Redesign transformer for 1:1. Bigger primary or smaller secondary?

[mkiijam]

Hi Guys, thinking about winding my own version of a transformer that has a slight stepup into a version without the gain. Right now, I believe it's something on the order of 900 turns on the primary and 1100 turns on the secondary. How do I decide if I should add more turns to the primary or remove turns from the secondary all other things being equal?

 

[Chandra]

Do you want isolation?
If not, get a standard low voltage transformer, say 18 volts sec. You can connect it in series with primary to get supply voltage+18 volts (boost) or supply voltage-18 volts (buck)
If this is not what you require, please tell us the application and how you arrived 900 or 1100 turns.

Regards.

 

[Whoops]

Although this is the Drawing board, as your post is related to transformers I think you should post it in the "Magnetics" section of this forum, that's where the transformers gurus of this forum walk around

 

[Chandra]

I think the transformer core you are using is 1 1/2" square core.
The ratio you mentioned is (1100/900) is 1.22. With primary voltage at 230 volts, the secondary voltage will be 281 volts. Sufficient to blow any device connected to it and do a permanent damage. Most electronic equipment are rated to 230 + 10%. If the TV or computer or a audio system has SMPS power supply, it blow with an explosion.
If you are using to rectify to DC, the smoothing capacitors must have a working voltage of about 450 volts DC.
So keep it to 1:1 or use my above post to vary the voltage if required. If you are boosting, always watch the output voltage before connecting anything to it.
Regards.

 

[andia]

don't think this is about power transformer.

 

[gyraf]

the question is what inductance you need to get the correct low-frequency response with the source impedance you have at hand

if the transformer is otherwise right, perhaps just use it the other way around?

/Jakob E.

(moved to /Magnetics)

 

[Chandra]

Since Sept 4th, OP has not answered anything. Probably he found a solution.

 

[mkiijam]

This is an output transformer. If I use it the "otherway" around, won't it then become a "step down."? I would just like to make it a 1:1 and therefore could wind it 900:900 or 1100:1100.

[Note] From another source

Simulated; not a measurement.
{"material": "amorphous Hf₇₆Ti₂₄ oxide", "family": "amorphous high-κ oxides", "design": {"base": "Hf", "second": "Ti", "second_percent": 24, "third": null, "third_percent": 0, "fourth": null, "fourth_percent": 0, "nitrogen": 0}, "nominal_atomic_percent": {"Hf": 25.33, "O": 66.67, "Ti": 8.0}, "method": "One cell of this glass, which learned potentials quenched from the melt and DFT then relaxed. One cell's values scatter about the glass's. Springs kept the hot anions from pairing. So fast a quench leaves more disorder than a real glass has, and the composition may really crystallise or unmix. VASP then calculated the cells in r²SCAN+rVV10 at one k-point, without spin. A cell counts as relaxed if no force is over 0.15 eV/Å. A learned potential proposes how the ions follow a strain or a field, and directions in which it slides are pinned. That can leave one cell's modulus a fifth too high. The moduli are Voigt's averages, an upper bound. Neighbours are counted within 1.32 times the cation's usual distance to its three nearest anions, and their means are over the cations. The mean bond length averages each kind of bond's median. The formation energy is from the elements' crystals and molecules, whose runs had their own cutoff and k-meshes, with no correction. The electrons' responses are plain r²SCAN's. The spectrum is of independent electrons on a finer mesh, with the empty bands raised by HSE06's shift. Tauc's line is fitted where α is 30,000 to 200,000 per cm, and no gap is given where it ends well below the cells' lowest transitions. The index is at 633 nm, from ε∞ in a finite field, with that spectrum's dispersion.", "check_against_measurements": {"summary": "Against measurements on dense films and bulk glasses of oxides and oxynitrides, this method's mean error, and its root-mean-square error in a change, were: density 1% low and 5% (45 cases); Young's modulus 18% low and 21% (29 cases); index 1% high and 3% (34 cases); dielectric constant κ 3% low and 37% (76 cases); Tauc gap 13% low and 23% (31 cases, and 1 with no value). Over amorphous materials of all sorts, they were 1% high and 2% for 50 bond lengths, and 1% high and 13% for 53 coordination numbers. No formation energy or thermal conductivity was compared.", "properties": {"density": {"bar": "met", "least_change_taken_as_resolved": "12%"}, "Young's modulus": {"bar": "missed, with an error in a change of 21% (23% among films), against a bar of 11% and 64% for predicting no change", "least_change_taken_as_resolved": "26%"}, "refractive index": {"bar": "missed, with an error in a change of 4.1% among films, against a bar of 3.5% and 19% for predicting no change", "least_change_taken_as_resolved": "7%"}, "dielectric constant κ": {"bar": "missed, with an error in a change of 37% (45% among films), against a bar of 15% and 90% for predicting no change", "least_change_taken_as_resolved": "57%"}, "Tauc gap": {"bar": "missed, with an error in a change of 23%, against a bar of 9% and 39% for predicting no change", "least_change_taken_as_resolved": "26%"}, "mean bond length": {"bar": "missed, with an error in a change of 2.7% among films, against a bar of 2% and 22% for predicting no change", "least_change_taken_as_resolved": "4%"}, "mean coordination number": {"bar": "missed, with an error in a change of 13% (15% among films), against a bar of 10% and 69% for predicting no change", "least_change_taken_as_resolved": "17%"}}}, "atoms_in_the_cell": {"Hf": 25, "O": 66, "Ti": 8}, "density_g_per_cm3": 8.143, "youngs_modulus_gpa": 141.674, "mean_coordination": 6.303, "mean_bond_length_angstrom": 2.074, "formation_energy_ev_per_atom": -3.636, "static_dielectric_constant": 19.837, "refractive_index": 2.157, "tauc_gap_ev": 4.302, "bulk_modulus_gpa": 125.983, "shear_modulus_gpa": 53.968, "electronic_dielectric_constant": 4.486, "hse06_gap_between_levels_at_gamma_ev": 4.218, "failures": [], "structure_from_the_learned_potential": {"cubic_cell_side_angstrom": 10.665, "positions_angstrom": {"Hf": [[5.245, 4.207, 2.832], [2.925, 2.818, 0.498], [3.295, 4.068, 7.83], [6.892, 8.961, 7.969], [4.881, 6.863, 5.177], [0.833, 8.744, 9.736], [1.146, 1.419, 8.275], [5.307, 1.179, 8.363], [3.502, 9.41, 3.886], [3.871, 1.545, 5.257], [9.614, 6.221, 9.407], [0.628, 0.604, 4.754], [9.96, 5.639, 3.989], [9.833, 3.414, 6.678], [8.138, 4.008, 0.719], [7.659, 8.915, 4.462], [7.954, 6.147, 6.448], [0.028, 8.784, 2.798], [0.647, 4.995, 1.371], [0.657, 0.84, 1.287], [5.864, 6.187, 10.227], [8.804, 0.831, 9.522], [3.089, 9.605, 7.289], [10.168, 8.946, 6.858], [4.782, 0.545, 1.503]], "O": [[7.766, 5.557, 9.958], [2.659, 10.576, 5.404], [8.524, 7.614, 7.77], [0.956, 6.709, 10.619], [1.543, 8.328, 6.422], [0.454, 6.892, 2.764], [3.583, 7.408, 3.53], [6.1, 5.299, 6.183], [10.056, 4.57, 10.52], [3.381, 6.0, 6.44], [3.425, 1.084, 7.348], [1.212, 3.107, 6.877], [7.292, 0.664, 7.984], [9.269, 7.889, 10.635], [7.445, 9.706, 9.791], [0.209, 1.233, 10.071], [4.176, 6.838, 0.647], [10.167, 0.791, 2.968], [1.971, 10.246, 8.924], [9.552, 1.719, 5.418], [4.115, 8.629, 5.751], [9.072, 0.148, 0.828], [0.764, 4.345, 3.422], [4.245, 5.237, 9.278], [0.694, 9.419, 0.954], [7.877, 2.564, 2.239], [6.23, 4.662, 1.082], [8.948, 7.219, 4.985], [5.774, 1.334, 6.093], [8.816, 4.639, 5.253], [2.542, 2.75, 9.19], [1.83, 5.368, 8.467], [1.057, 2.902, 1.304], [5.711, 6.117, 3.381], [9.231, 5.051, 2.229], [5.847, 8.65, 3.691], [5.837, 3.172, 4.364], [5.224, 3.198, 7.956], [3.401, 4.631, 3.611], [4.47, 2.651, 1.79], [2.652, 0.884, 1.089], [1.62, 9.993, 3.264], [5.006, 9.813, 7.996], [2.017, 2.209, 4.398], [6.024, 7.366, 8.701], [10.006, 9.765, 8.713], [8.641, 8.842, 2.623], [3.751, 3.477, 5.918], [2.552, 4.828, 0.687], [4.441, 0.561, 3.591], [2.704, 7.854, 8.94], [4.819, 1.233, 10.249], [9.253, 5.086, 7.719], [0.563, 0.13, 6.736], [10.243, 9.421, 4.746], [7.684, 2.895, 6.647], [7.957, 2.458, 10.191], [6.617, 7.774, 5.985], [7.597, 0.322, 4.244], [9.801, 2.005, 8.077], [6.575, 7.698, 0.977], [0.823, 5.525, 5.646], [8.215, 9.791, 6.356], [6.703, 10.65, 1.663], [0.214, 7.377, 8.165], [4.154, 9.291, 1.835]], "Ti": [[2.779, 6.312, 9.989], [2.109, 4.086, 4.673], [1.672, 6.549, 6.963], [8.181, 0.868, 2.435], [7.813, 1.058, 6.004], [6.01, 3.433, 6.199], [7.971, 8.934, 0.717], [4.99, 7.623, 2.182]]}}, "structure_relaxed_by_dft": {"cubic_cell_side_angstrom": 10.637, "positions_angstrom": {"Hf": [[5.235, 4.19, 2.822], [2.95, 2.792, 0.468], [3.291, 4.082, 7.804], [6.872, 8.933, 7.933], [4.861, 6.84, 5.171], [0.82, 8.726, 9.724], [1.143, 1.421, 8.25], [5.296, 1.185, 8.348], [3.482, 9.378, 3.881], [3.863, 1.537, 5.245], [9.606, 6.194, 9.374], [0.625, 0.607, 4.744], [9.929, 5.626, 3.967], [9.806, 3.408, 6.649], [8.117, 4.0, 0.702], [7.65, 8.891, 4.448], [7.938, 6.138, 6.436], [0.024, 8.763, 2.783], [0.661, 4.957, 1.362], [0.657, 0.854, 1.295], [5.857, 6.166, 10.198], [8.791, 0.823, 9.494], [3.083, 9.58, 7.281], [10.14, 8.928, 6.831], [4.758, 0.54, 1.51]], "O": [[7.76, 5.547, 9.929], [2.65, 10.545, 5.396], [8.516, 7.596, 7.757], [0.961, 6.682, 10.597], [1.542, 8.307, 6.387], [0.451, 6.873, 2.749], [3.572, 7.376, 3.53], [6.082, 5.288, 6.168], [10.038, 4.539, 10.482], [3.368, 5.978, 6.433], [3.414, 1.079, 7.339], [1.208, 3.097, 6.813], [7.286, 0.669, 7.96], [9.27, 7.881, 10.591], [7.422, 9.681, 9.761], [0.208, 1.223, 10.046], [4.167, 6.826, 0.646], [10.124, 0.794, 2.966], [1.95, 10.217, 8.896], [9.523, 1.708, 5.407], [4.109, 8.604, 5.744], [9.052, 0.13, 0.83], [0.758, 4.321, 3.416], [4.235, 5.223, 9.256], [0.702, 9.395, 0.958], [7.832, 2.57, 2.245], [6.202, 4.646, 1.063], [8.935, 7.206, 4.978], [5.752, 1.321, 6.098], [8.783, 4.632, 5.234], [2.511, 2.759, 9.145], [1.811, 5.362, 8.449], [1.067, 2.888, 1.296], [5.707, 6.097, 3.384], [9.215, 5.017, 2.209], [5.827, 8.63, 3.68], [5.804, 3.141, 4.353], [5.214, 3.193, 7.941], [3.4, 4.611, 3.614], [4.455, 2.63, 1.814], [2.647, 0.871, 1.094], [1.607, 9.977, 3.259], [4.997, 9.793, 7.995], [2.02, 2.194, 4.369], [6.021, 7.321, 8.646], [9.971, 9.752, 8.687], [8.613, 8.809, 2.612], [3.753, 3.464, 5.911], [2.572, 4.798, 0.687], [4.429, 0.551, 3.579], [2.701, 7.841, 8.926], [4.753, 1.304, 10.23], [9.23, 5.071, 7.697], [0.561, 0.13, 6.714], [10.203, 9.402, 4.728], [7.659, 2.888, 6.62], [7.921, 2.442, 10.162], [6.607, 7.758, 5.963], [7.571, 0.323, 4.232], [9.778, 2.014, 8.057], [6.566, 7.664, 0.966], [0.805, 5.508, 5.63], [8.19, 9.755, 6.337], [6.682, 10.62, 1.645], [0.226, 7.371, 8.138], [4.13, 9.257, 1.829]], "Ti": [[2.777, 6.302, 9.98], [2.094, 4.063, 4.668], [1.651, 6.535, 6.946], [8.148, 0.871, 2.429], [7.785, 1.061, 5.995], [5.981, 3.435, 6.179], [7.955, 8.909, 0.707], [4.987, 7.605, 2.182]]}}, "run_times": ["melt and quench on the learned potential PET-MAD-S 1.6, 6 runs (99 to 102 atoms): 7,984 to 8,652 s each on 4 vCPUs (AMD EPYC).", "r²SCAN+rVV10 relaxation in VASP, 6 runs (99 to 102 atoms): 374 to 1,021 s each on 16 vCPUs (AMD EPYC, Intel Xeon).", "r²SCAN response to a field in VASP, 4 runs (99 to 102 atoms): 956 to 2,204 s each on 16 vCPUs (AMD EPYC, Intel Xeon).", "r²SCAN+rVV10 force constants in VASP, 4 runs (99 to 102 atoms): 740 to 1,747 s each on 16 vCPUs (AMD EPYC, Intel Xeon).", "r²SCAN+rVV10 elastic constants in VASP, 6 runs (99 to 102 atoms): 1,173 to 2,458 s each on 16 vCPUs (AMD EPYC, Intel Xeon).", "HSE06 levels in VASP, 4 runs (99 to 102 atoms): 217 to 333 s each on 16 vCPUs (AMD EPYC, Intel Xeon).", "r²SCAN optical spectrum in VASP, 4 runs (99 to 102 atoms): 573 to 1,189 s each on 16 vCPUs (AMD EPYC, Intel Xeon)."]}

But I think Gyraf's inductance idea is the correct way to think... The source impedance is very low. The output of a discrete opamp, like a JH990 or something

 

[Chandra]

Trying to explain in simple way...
Before doing anything, you need the following information.
Maximum output voltage from source (primary voltage),
Required voltage to the destination (secondary voltage),
Destination impedance (ohms).
Lowest frequency (Hz).

Input voltage to output voltage is the voltage ratio = the turns ratio.
Since this is an output transformer, the primary impedance (reflected) is dependent on the secondary impedance (load).
Example 1: Source is 10 volts, destination is 1 volt. The voltage ratio = turns ratio will be 10:1 = 10
Load is 1000 ohms (for 1 volt side), Reflected load on primary will be 1000 * (10 ratio)^2 = 1000 * 100= 100 kilo ohms
Example 2 : Source is 10 volts, destination is 4 volts, The voltage ratio = turns ratio will be 10:4 = 2.5
Load is 1000 ohms (for 2.5 volt side), Reflected load on primary will be 1000 * (2.5 ratio)^2 = 1000 * 6.25= 6,250 ohms
The transformer core and turns must be selected for the lowest frequency, the turns ratio must be maintained for impedance ratio.
You can have multiple primaries or secondaries that are connected in parallel to improve high frequency response, less leakage and good coupling. Means smaller wires and same turns each, same ratios. You may have to wind all primaries and secondaries at the same time, using a few bobbins
Regards.

 

[abbey road d enfer]

This is an output transformer. If I use it the "otherway" around, won't it then become a "step down."? I would just like to make it a 1:1 and therefore could wind it 900:900 or 1100:1100.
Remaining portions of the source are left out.